The university city of Oxford is the UK city in which housing developers could stand to make the most sizable returns from building rental developments. Further reinforcing the region’s investment potential, Oxford is also the city, along with its university counterpart in Cambridge, likely to see the strongest growth in tenant demand.

John Carleton

Head of Housing and Regeneration

Mail

Where demand is strong and construction is viable homes could follow, taking some of the steam out of the housing crisis.

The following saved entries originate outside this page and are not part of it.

{"compound": "IrIn2", "space_group": "Fm-3m, cubic", "system": "neutral interstitial In (In_i), 24 atoms per supercell", "method": "DFT-PBEsol", "D(E) averaged from about 0.4 eV below to about 0.4 eV above EF [states/eV per atom]": 0.410}
{"compound": "inverse Heusler Mn2CoGa", "space_group": "F-43m", "system": "Rh substituting for Co, 1 in 8", "method": "DFT-PBEsol", "remark": "doubtful", "unit cell dimension a [Å]": 5.690, "average bond length at the dopant site (8 nearest neighbors) [Å]": 2.521, "per-atom volume change ΔV/V0 [%]": 1.415}
{"compound": "InNbO3", "space_group": "R-3, rhombohedral", "system": "two-dimensional structure, 1-layer", "method": "r2SCAN+rVV10", "electron affinity (EA) [eV]": 3.28}
{"compound": "Cd3HgZn2S6", "space_group": "P3m1, trigonal", "system": "Al incorporated on the Cd sublattice (Al_Cd) (site 1 of 3), 1 of 12 replaced", "method": "PET-OMAD-S (machine-learned potential)", "ΔE_sub [eV]": -0.91}
{"compound": "AlMgZnSbO6", "space_group": "R3", "method": "DFT-HSE06", "E_f [eV/atom]": -2.19}
{"compound": "anti-CdI2-type Ti2O", "space_group": "P-3m1, trigonal", "system": "N incorporated on the O sublattice (N_O), N doping level: 5.56%", "method": "DFT-HSE06", "D(E) averaged from about 0.4 eV below to about 0.4 eV above EF [states/eV per atom]": 0.249}
{"compound": "Ru2CoNi2Al5(110) slab", "space_group": "P4mm, tetragonal", "system": "slab thickness = 6.2 Å", "method": "DFT-PBEsol", "computed Eg [eV]": 0.00}
{"compound": "BaGe3", "space_group": "I4/mmm, tetragonal", "method": "DFT-r2SCAN", "unit cell dimension a [Å]": 7.791, "c lattice constant [Å]": 12.92, "mass per unit volume [g cm⁻³]": 6.017, "average nearest-neighbor distance [Å]": 2.755, "average distance from Ge to its 5 nearest neighbors [Å]": 2.746, "measured": "a = 7.824, c = 12.784 Å (X-ray powder diffraction)"}
{"compound": "HC2N3", "space_group": "Cmc21", "system": "(110) surface, 7.7 Å film", "method": "DFT-r2SCAN", "computed lowest direct bandgap [eV]": 3.688}
{"compound": "CaCu2O3(100) slab", "space_group": "Pmmn, orthorhombic", "system": "slab thickness = 6.1 Å", "method": "DFT-r2SCAN", "WF [eV]": 3.93}
{"compound": "Al2O3(10-10) slab", "space_group": "P63/mmc, hexagonal", "system": "slab thickness = 7.8 Å", "method": "r2SCAN+D3(BJ)", "surface energy [J/m2]": 1.85, "measured": "Al2O3 (phase not stated): mean surface energy = 0.905 J/m² (polycrystal)"}
{"compound": "2H-TaSe2", "space_group": "P63/mmc", "system": "Al substituting for Ta, 1 in 8", "method": "DFT-r2SCAN", "remark": "doubtful: the cells may differ in a second way, such as a distortion that only some of them made, so their differences needn't come from the stated change", "D(E) averaged from about 0.4 eV below to about 0.4 eV above EF [states/eV per atom]": 0.468}
{"compound": "Ba2HgP2", "space_group": "Cmc21, orthorhombic", "method": "DFT-PBEsol", "hole conductivity effective mass (directional harmonic mean) [m0]": 0.279}
{"compound": "Mn2As", "system": "slab model of the (110) surface, film thickness ~8 Å", "method": "DFT-PBEsol", "remark": "doubtful", "unit cell dimension a [Å]": 3.861, "b-axis lattice constant [Å]": 5.461, "average nearest-neighbor distance [Å]": 2.332, "geometric thickness (center to center of the outermost atoms) [Å]": 6.090}
{"compound": "In4GaP4As", "space_group": "I-4m2", "method": "DFT-PBEsol", "bulk modulus K [GPa]": 67}
{"compound": "Sn2Se3Te", "space_group": "Pm, monoclinic", "method": "HSEsol", "computed largest gap near EF [eV]": 0.330, "computed energy gap between occupied and unoccupied states [eV]": 0.330}
{"compound": "Fe2P", "space_group": "Pnma", "system": "(001) surface, 12.9 Å film", "method": "DFT-HSE06", "remark": "doubtful", "WF [eV]": 4.24}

The Arcadis Housing Development Monitor looks at ten major British cities and calculates cost and profit potential, excluding Section 106 obligations and the additional cost of finance, of each location when it comes to the increasingly-popular build to rent housing schemes. On top of this, it also analyses exactly where tenant demand for schemes is likely to grow between now and 2024.  
The report demonstrates that developing a standardised 150-home scheme could see returns of around 105 percent in Oxford, assuming the owners let out the homes for ten years before then selling the development. Edinburgh and Bristol come in at second and third place, generating potential returns of around 101 percent and 77 percent respectively. Meanwhile, even with the UK’s most expensive design and build costs, investors in the London* market could also see over 40 percent return on investment.

Return on Investment
Revenue and Cost of PRS


With UK house prices having accelerated much more quickly than wages for a number of years, large scale rental developments, known as build to rent, are potentially the most common tenure for the next generation of city dwellers. When it comes to future demand growth, there is little to choose between Oxford, Cambridge, London and Edinburgh, demonstrating the extent to which numerous opportunities are available throughout the UK.  

However, although on the face of it schemes appear profitable, development may not necessarily follow, even where strong demand exists. Space in Britain’s cities is becoming increasingly limited. Restrictions such as the lack of flexibility around space standards also exist and need to increase the level of affordable housing allocation in response to mandatory requirements sees many proposed schemes fail to go ahead. Meanwhile, the additional cost of borrowing the funds to create these homes has the potential to deter some developers from committing to schemes.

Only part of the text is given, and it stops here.